There’s chatter from time-to-time within the edtech community about the lack of women in prominent roles. Yet, some of the most important pioneers in the field are ignored, overlooked or marginalized by the very same educators seeking representation and role models.
If Seymour Papert is the “father of educational computing,” then Dr. Cynthia Solomon is its mother. Cynthia was one of the three primary inventors of the Logo programming language for children and she introduced many of the metaphors used to teach programming to children. She is the author of one of the field’s seminal books, Computer Environments for Children: A Reflection on Theories of Learning and Education. How many of you have read this book first published in 1986?
Nearly 50 years ago, armed with a history degree from Harvard, Cynthia took a job as Dr. Marvin Minsky’s secretary because she wanted to learn how to program computers at a time when that wasn’t an option for young women. A few years later, she, Wally Feurzig & Seymour Papert created Logo and started the educational computing revolution. Watch the recent interview in which Cynthia & Wally recount the birth of Logo.

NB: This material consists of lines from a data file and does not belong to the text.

Rough figures, taken from calculations and perturbed at random

Crystal	Space group	Case	Theory	Remark	Result
corundum (alumina)	-	carbon on the aluminum site complexed with carbon on the oxygen site	approximate HSE06 hybrid DFT	the host may rearrange around C_Al–C_O(+4); a level of C_Al–C_O may be missing	pairing energy for C_Al^{+1} + C_O^{+3} ⇌ (C_Al–C_O)^{+4} (energy cost of separating the pair) 2.92 eV
cubic gallium arsenide	-	beryllium on the gallium site complexed with a gallium monovacancy	approximate HSE06 hybrid DFT	Be_Ga–v_Ga can rearrange into a lower defect; v_Ga can rearrange into a lower defect	pairing energy for Be_Ga^{-1} + V_Ga^{-3} ⇌ (Be_Ga–V_Ga)^{-4} (energy cost of separating the pair) -0.35 eV
CuAu-type In0.5Ga0.5As	-	beryllium on the gallium site complexed with sulfur on the arsenic site, an ordered alloy	approximate HSE06 hybrid DFT	-	pairing energy for Be_Ga^{-1} + S_As^{+1} ⇌ (Be_Ga–S_As)^{0} (energy cost of separating the pair) 0.3 eV
ferroelectric orthorhombic hafnium oxide	-	zirconium on the hafnium site complexed with the hydrogen interstitial	approximate HSE06 hybrid DFT	-	pairing energy for Zr_Hf^{0} + H_i^{-1} ⇌ (Zr_Hf–H_i)^{-1} (energy cost of separating the pair) -0.13 eV
zinc-blende GaSb	F-43m	Te on Sb's site next to a vacancy of Sb	approximate HSE06 hybrid DFT	Te_Sb–v_Sb(0) can rearrange into a lower defect; the host may rearrange around Te_Sb–v_Sb(0); Te_Sb–v_Sb can rearrange into a lower defect; v_Sb can rearrange into a lower defect	pairing energy for neutral pair from neutral constituents (energy cost of separating the pair) 1.05 eV
wurtzite GaN	P63mc	In on Ga's site next to a vacancy of N	approximate HSE06 hybrid DFT	-	pairing energy for In_Ga^{0} + V_N^{0} ⇌ (In_Ga–V_N)^{0} (energy cost of separating the pair) 0.61 eV
BN	F-43m	Be on B's site next to Be on B's site	approximate HSE06 hybrid DFT	-	pairing energy for Be_B^{-1} + Be_B^{-1} + h⁺ ⇌ (Be_B–Be_B)^{-1} (energy cost of separating the pair) 0.46 eV
β-silicon carbide	-	oxygen on the carbon site complexed with phosphorus on the silicon site	approximate HSE06 hybrid DFT	-	pairing energy for O_C^{+2} + P_Si^{+1} ⇌ (O_C–P_Si)^{+3} (energy cost of separating the pair) -1.45 eV
bixbyite In2O3	Ia-3	C on O's site next to Hf on In's site	approximate HSE06 hybrid DFT	-	pairing energy for C_O^{+2} + Hf_In^{+1} + 3 e⁻ ⇌ (C_O–Hf_In)^{0} (energy cost of separating the pair) -0.16 eV
hafnium silicate (HfSiO4)	I4_1/amd, no. 141	silicon monovacancy complexed with the hydrogen interstitial	approximate HSE06 hybrid DFT	v_Si(-4) may not be converged; v_Si can rearrange into a lower defect	pairing energy for E_F at midgap (energy cost of separating the pair) 3.75 eV
beta-Ga2O3	C2/m	C on O's site next to Fe on Ga's site	approximate HSE06 hybrid DFT	-	pairing energy for C_O^{+3} + Fe_Ga^{0} ⇌ (C_O–Fe_Ga)^{+3} (energy cost of separating the pair) 1.06 eV
zinc-blende Si0.5Ge0.5	-	fluorine interstitial complexed with the hydrogen interstitial, an ordered alloy	approximate HSE06 hybrid DFT	F_i can rearrange into a lower defect	pairing energy for E_F at midgap (energy cost of separating the pair) 1.24 eV
ordered Hf0.5Zr0.5O2	Pc, no. 7	gallium on the hafnium site complexed with tungsten on the hafnium site, an ordered alloy	approximate HSE06 hybrid DFT	some electrons of Ga_Hf–W_Hf(-4) may be the host's own; some electrons of W_Hf(-3) may be the host's own; a level of Ga_Hf–W_Hf may be missing	pairing energy for Ga_Hf^{-1} + W_Hf^{-3} ⇌ (Ga_Hf–W_Hf)^{-4} (energy cost of separating the pair) 0.12 eV
zinc-blende cadmium telluride	-	cadmium–tellurium divacancy	approximate HSE06 hybrid DFT	-	pairing energy for E_F at the CBM (energy cost of separating the pair) 0.86 eV
2H-tungsten diselenide	P6_3/mmc, no. 194	oxygen on the selenium site complexed with phosphorus on the selenium site	approximate HSE06 hybrid DFT	-	pairing energy for O_Se^{0} + P_Se^{0} ⇌ (O_Se–P_Se)^{0} (energy cost of separating the pair) 0.21 eV
cubic boron arsenide	-	arsenic-on-boron antisite complexed with beryllium on the boron site	approximate HSE06 hybrid DFT	-	pairing energy for As_B^{+2} + Be_B^{-1} ⇌ (As_B–Be_B)^{+1} (energy cost of separating the pair) 0.65 eV
anatase TiO2	I41/amd	Al on Ti's site next to Nb on Ti's site	approximate HSE06 hybrid DFT	-	pairing energy for E_F at midgap (energy cost of separating the pair) 0.37 eV
zinc-blende GaP	F-43m	N on P's site next to S on P's site	approximate HSE06 hybrid DFT	the host may rearrange around N_P–S_P(-1)	pairing energy for E_F at the CBM (energy cost of separating the pair) 0.82 eV
2H-molybdenum disulfide	P6_3/mmc, no. 194	chlorine on the sulfur site complexed with fluorine on the sulfur site	approximate HSE06 hybrid DFT	Cl_S–F_S(+2) has its parts in two layers	pairing energy for Cl_S^{+1} + F_S^{+1} ⇌ (Cl_S–F_S)^{+2} (energy cost of separating the pair) -0.25 eV
IGZO (InGaZnO4)	P2/m, no. 10	nitrogen on the oxygen site complexed with silicon on the gallium site, an ordered alloy	approximate HSE06 hybrid DFT	the host may rearrange around N_O(+2)	pairing energy for N_O^{+2} + Si_Ga^{+1} ⇌ (N_O–Si_Ga)^{+3} (energy cost of separating the pair) -0.57 eV
β-silicon nitride	-	aluminum on the silicon site complexed with aluminum on the silicon site	approximate HSE06 hybrid DFT	-	pairing energy for Al_Si^{0} + Al_Si^{0} ⇌ (Al_Si–Al_Si)^{0} (energy cost of separating the pair) 0.17 eV
wurtzite AlN	P63mc	Ga on Al's site next to Ge on Al's site	approximate HSE06 hybrid DFT	-	pairing energy for Ga_Al^{0} + Ge_Al^{-1} ⇌ (Ga_Al–Ge_Al)^{-1} (energy cost of separating the pair) -0.1 eV
m-zirconia	-	niobium on the zirconium site complexed with the fluorine interstitial	approximate HSE06 hybrid DFT	Nb_Zr–F_i(+2) can rearrange into a lower defect; Nb_Zr–F_i(+2) is lower with its parts further apart; Nb_Zr–F_i can rearrange into a lower defect; the host may rearrange around Nb_Zr–F_i(+2); F_i(+1) can rearrange into a lower defect; F_i can rearrange into a lower defect	pairing energy for Nb_Zr^{+1} + F_i^{+1} ⇌ (Nb_Zr–F_i)^{+2} (energy cost of separating the pair) -0.69 eV
tetragonal SrTiO3	I4/mcm	Al on Ti's site next to Mg on Ti's site	approximate HSE06 hybrid DFT	sensitive to the host's soft mode; the perfect host can distort, which the reference lacks	pairing energy for Al_Ti^{-1} + Mg_Ti^{-2} ⇌ (Al_Ti–Mg_Ti)^{-3} (energy cost of separating the pair) -0.21 eV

Cynthia Solomon is also the co-author of Designing Multimedia Environments for Children (with Allison Druin) and Logoworks: Challenging Programs in Logo by Cynthia Solomon, Margaret Minsky and Brian Harvey. She most recently put the full text of Computer Environments for Children: A Reflection on Theories of Learning and Education and Logoworks… on the Web for free.
We go way back
In 1985, I traveled to MIT for the first time to attend the Logo ’85 international conference. I was 22 years old and had no academic credentials. Memory suggests that the instant I stepped out of my cab, Cynthia Solomon and a handful of other great scholars and educators said, “Hey kid, come to dinner with us.” I’ve been lucky enough to have Cynthia Solomon as a friend, colleague and mentor ever since.